Our digital economy is becoming increasingly data-driven and intimate. Analytics and the insights they enable are derived from other people’s data. In order to derive meaningful insights organizations need to purchase large sets of data from a supplier. And, as those organizations purchase data they go on to own increasingly large datasets. However, most organizations have not beefed up their data security or privacy handling practices despite this growing reliance on datasets.

Implementing strong privacy policies and practices helps protect intellectual property and trade secrets and most importantly customer relationships. If consumers feel betrayed or a lack of trust, they can always choose to stop sharing their data or to no longer use your platform. Most consumers have also begun to understand that they are effectively bartering their data in exchange for some kind of utility such as free or cheaper access to a service or some sort of rewards or points system for retail. Added to this, data quality has started to become an issue. Since there are countless abuses of privacy, people are starting to provide erroneous data to protect themselves, which in turn decreases the value of these databases.

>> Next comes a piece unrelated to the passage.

Pt$_3$Cu$_4$Al$_5$ (Cmm2) by PBEsol -> ρ$_{calc}$ 9.623 g cm⁻³, average nearest-neighbour interatomic distance 2.444 Å, unit cell dimension a 4.539 Å, lattice constant b 8.937 Å, c-axis length 8.288 Å, average distance from the Pt site to its first coordination shell 2.543 Å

With MACE-MPA-0 (machine-learned potential), we obtain for Au$_{5}$Cu$_{4}$ [I4/mmm, #139] a shear modulus (Hill average) of 27.80 GPa, a Young's modulus (Hill average) of 77.98 GPa, an elastic constant C11 of 154.2 GPa, an elastic constant C12 of 118.7 GPa, an elastic constant C13 of 127.4 GPa and an elastic constant C33 of 142.2 GPa.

Once an organization recognizes the value of privacy, they can begin to be open and honest about how they collect, use, and share personal data. Privacy helps individuals maintain their autonomy and individuality. People define themselves by exercising power over information about themselves. When organizations are transparent it fosters goodwill that encourages users to feel safe about sharing their data. Organizations that create a culture of privacy will find that it will be easier to bake privacy design into products and into the oversight of partners and vendors, creating fewer opportunities for breaches or misuse of information.

We should not have to wait for regulation to drive us into a pro-privacy stance. Privacy is what your customers will value and expect from you.